Evictions: This is probably the No. 1 concern of landlords--has the prospect been evicted and under what circumstances.

Current and Former Landlords: Of course, as I said previously, the reports of former landlords carry a lot more weight than those of current landlords, who may say anything to get rid of a problem renter.

Credit Reports: Like it or not, most landlords place great store in such reports. Of course, almost all will take your mitigating circumstances into account when reviewing your credit.

Income Standards: Landlords want to be assured that you can afford the apartment. Sometimes, applicants legitimately believe they can afford apartments with very little income left over after paying the rent. They often can't make ends meet, causing an eviction.

Employment: Landlords like people who work at the same jobs, and live in the same apartments, for long periods of time. Stability on these two counts is always a big plus.

Bad Checks: It's not their biggest concern, but landlords tend to believe that if you write bad checks to others, you may do it to them.

Banks: Many landlords don't even check these. The information they provide is of negligible value at best.

Dwelling Places: While most landlords don't check their prospective renters' current dwelling places, a few do. In your situation, it should be a request. And while the landlord is visiting, he can check with the neighbors, who can, and often do, provide him with a wealth of information.

References: References usually rank last on a landlord's list of tenant screening priorities. (It's easy to get a few of your friends to talk about you in glowing terms.)

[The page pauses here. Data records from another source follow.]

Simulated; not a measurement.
{"formula": "MgAu4Al3", "space_group": "I4/mmm", "property": "orbital make-up of the electronic states", "method": {"name": "r²SCAN, with Löwdin's projections of the states", "program": "our DFT code", "known_error": "In our tests on 61 crystals, our DFT code and VASP agreed within 0.05 eV on a centre and 1 point on a share nine times in ten, but another choice of orbitals often changes a share by 10 to 60% of itself, and typically moves a centre by 0.1 eV, or by 0.3 for an early metal's d and 0.7 for a metal's p."}, "notes": ["Our DFT code projects the states on free atoms' orbitals, made orthogonal by Löwdin's method, and our own script averages over energy, so counts and shares are approximate.", "A shell's centre is the mean energy of the middle 80% of its filled states, over all its element's atoms, and its marks are the means around their 10% and 90% points. Its count includes its share of the bonds, so a formally empty shell has one too.", "Energies are from the Fermi level, and states are counted down to −12 eV, or −17 for Al 3p. A shell may have gaps between its marks, so its centre is a mean and needn't be a level. Weight in a distant band can pull a mark far out, and the centre too.", "Densities of states are of both spins, and are converged to about 5%, except beside narrow peaks and in dips. Those at the Fermi level are averaged over about 0.1 eV, so beside a steep edge they take in its tail.", "These states are calculated without spin–orbit coupling, which would split Au 5d."], "caution": "Some of these results are doubtful; see the notes after them.", "values": {"filled_shells": {"Au 5d": {"electrons_per_atom": 9.6, "centre_eV": -5.9, "lower_mark_eV": -7.4, "upper_mark_eV": -4.2}, "Al 3p": {"electrons_per_atom": 2.6, "centre_eV": -4.83, "lower_mark_eV": -8.9, "upper_mark_eV": -1.0}}, "states_at_the_fermi_level_per_eV_per_atom": 0.25, "mean_states_per_eV_per_atom_in_ranges_from_the_fermi_level": {"−1.5 to 0 eV": 0.25, "−0.3 to 0 eV": 0.26, "0 to 0.3 eV": 0.26, "0 to 1.5 eV": 0.31}, "shares_at_the_fermi_level_percent": {"Al 3p": 34, "Au 5d": 13, "the rest": 53}, "states_at_the_fermi_level_per_eV_per_atom_of_its_element": {"Au 5d": 0.063, "Al 3p": 0.23}}, "structure": {"cell": {"a": 4.466, "c": 13.126}, "sites": [["Mg", "2a", 0, 0, 0], ["Au", "8g", 0, 0.5, 0.1294], ["Al", "2b", 0, 0, 0.5], ["Al", "4e", 0, 0, 0.2506]], "relaxed_in": "r²SCAN", "starting_structure": "a calculated one from the Alexandria database"}, "ground_state": {"method": "r²SCAN", "program": "our DFT code", "energy_above_hull_meV_per_atom": 102, "magnetic_order": "none"}, "notes_on_the_results": {"notes": ["Within 1.5 eV of the Fermi level the density of states, per eV and atom and averaged over about 0.1 eV, is highest (0.36) at +1.35 eV. Within 1.5 eV of the Fermi level it is lowest (0.23) at −1.15 eV.", "The rest of the states lies in shells that aren't named, such as most elements' outer s, or in no orbital, as between the atoms. At the Fermi level it is so large that the named shells are a poor description. Most metals' empty p shells aren't projected on, so their neighbours' counts and shares take in part of that weight."]}, "run_times": {"this_property": ["Our DFT code, r²SCAN single point with density of states (8 atoms, 9×9×9 k-mesh, 16×16×16 k-mesh for the density of states): 9 s on 16 vCPUs (AMD EPYC)."]}}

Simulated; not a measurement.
{"formula": "Ti2SbS6", "space_group": "C2/m", "property": "Mössbauer parameters", "of": {"nucleus": "121Sb"}, "method": {"name": "r²SCAN+rVV10", "program": "dft", "known_error": "In our tests its isomer shifts missed 16 measured ones by 0.5 mm/s on average, and its quadrupole couplings missed 83 measured ones of various elements, three of them Sb's, by 10% in the median."}, "notes": ["The parameters are for atoms at rest. Velocities are for the γ ray of 37.13 keV. The coupling is eQVzz, for the ground level's tabulated quadrupole moment Q of −543 mb (Stone, IAEA, INDC(NDS)-0833, 2021).", "The isomer shift is against InSb, from the density at the nucleus by a straight line that is fitted to the measured shifts of 16 sites. In our tests that line put InSb itself at +0.47 mm/s, and not at zero. How well it ranks similar crystals hasn't been tested.", "Spin–orbit coupling is left out, which can move the gradients at and beside Sb. In our tests it moved some heavy elements' by next to nothing, and Bi's in Bi₂Se₃ by over half."], "structure": {"cell": {"a": 15.763, "b": 3.486, "c": 7.182, "beta": 104.7}, "sites": [["Ti", "4i", 0.3262, 0, 0.6534], ["Sb", "2a", 0, 0, 0], ["S", "4i", 0.1677, 0, 0.1034], ["S", "4i", 0.1707, 0, 0.5824], ["S", "4i", 0.49, 0, 0.7353]], "relaxed_in": "r²SCAN+rVV10", "starting_structure": "a calculated one from the Alexandria database"}, "values": {"sites": {"Sb": {"isomer_shift_mm_per_s": -1.06, "quadrupole_coupling_mm_per_s": -1.04, "Vzz_1e21_V_per_m2": 2.37, "asymmetry": 0.32, "Vzz_axis": "at 42° to its shortest bond (to S)"}}}, "ground_state": {"method": "r²SCAN+rVV10", "program": "dft", "energy_above_hull_meV_per_atom": 46, "magnetic_order": "none"}, "notes_on_the_results": {"notes": ["By Löwdin's projections, Sb's valence shell holds 1.56 s and 2.40 p electrons, of which the p orbital along the axis of Vzz holds 0.79 electrons, and the two across it 0.81 each on average. These counts move charge from anions to cations, so they compare only between sites with like neighbours, and to about 0.03 electron. In our tests an imbalance of under 0.2 electron followed the gradient poorly. In a few test crystals an s electron was worth about −19 mm/s of shift, and a p electron +1."]}, "run_times": {"this_property": ["r²SCAN+rVV10 single point with electric field gradients, 2 runs (9 atoms): 17 s (972 k-points) and 29 s (2,304 k-points) on 16 vCPUs (AMD EPYC).", "r²SCAN+rVV10 single point (9 atoms, 525 k-points): 14 s on 16 vCPUs (AMD EPYC).", "Together these used 16 vCPU-minutes."]}}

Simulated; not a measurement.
{"formula": "RbCl", "space_group": "Fm-3m", "property": "an insulator's band gap by Slater's half-occupation idea, a semilocal stand-in for GW", "method": {"name": "the DFT-1/2 method, starting from the crystal as relaxed in r²SCAN+rVV10", "program": "VASP 6.6.1; Quantum ESPRESSO 7.5 for the free atoms' tabulated potentials", "run_in": "PBEsol-1/2", "in_general": "Ferreira, Marques and Teles's method (2008) adds to PBEsol the change in an atom's potential on losing half an electron, cut off to give the widest gap. It is self-consistent, without spin–orbit coupling. Against Tran and Blaha's measured gaps (2017), ours average 0.3 eV too wide for 32 semiconductors (at worst 1.0), and too narrow for five wide-gap oxides (0.5), seven wide-gap halides (1.0), and copper(I) oxide and halides (0.9). Quantum ESPRESSO's atomic code gives that change in the potential, and VASP the levels. Our own scripts trim the change, add it to the PAW data, choose the shells and radii, and find the band edges.", "caveats": ["Its base functional and its rule for d shells were kept here partly because the alternatives overshot measured gaps further, and this crystal may have been among those compared."]}, "values": {"band_gap_in_PBEsol-1/2_in_eV": 7.57, "excess_of_the_least_direct_gap_over_the_band_gap_in_PBEsol-1/2_in_eV": 0}, "structure": {"cell": {"a": 6.547}, "sites": [["Rb", "4a", 0, 0, 0], ["Cl", "4b", 0.5, 0.5, 0.5]], "relaxed_in": "r²SCAN+rVV10", "starting_structure": "a measured one from the Crystallography Open Database"}, "notes_on_the_results": {"notes": ["Band gap in PBEsol-1/2, by VASP, on the structure that r²SCAN+rVV10 gave: 7.57 eV, direct, at Γ.", "In plain PBEsol, the valence top's projection on the atoms' orbitals is 97% Cl p. Half an electron was taken from Cl 3p.", "The radius was scanned on a coarser k-mesh, where plain PBEsol gives a gap of 4.89 eV. With Cl 3p's potential cut off at 1.72, 2.02 and 2.36 Å, the gap is 7.33, 7.57 and 7.33 eV, so 2.02 Å was taken.", "With the correction, the projection is 96% Cl p at the valence top, and 80% Rb s and 20% Cl s at the conduction bottom. Only 48% of the bottom projects on the atoms' orbitals, so much of it lies outside their spheres, which those shares don't show.", "Band gap in r²SCAN+rVV10 itself, by our DFT code in the ground state: 5.53 eV, direct, at Γ."]}, "run_times": {"this_calculation": ["VASP, PBEsol-1/2 ground state and band-edge search, with the coarser runs that choose the correction (2 atoms, 5×5×5 k-mesh): 38 s on 16 vCPUs (AMD EPYC)."]}}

Those are the standard tenant screening checks, roughly in order of importance, used by most landlords screening prospective renters. They're not likely to change in the near future.

Between now and the next time you rent an apartment, try to get some of your credit problems resolved. If you are showing efforts to correct past indiscretions, getting an apartment with a bad credit report will be a lot easier than if you do nothing.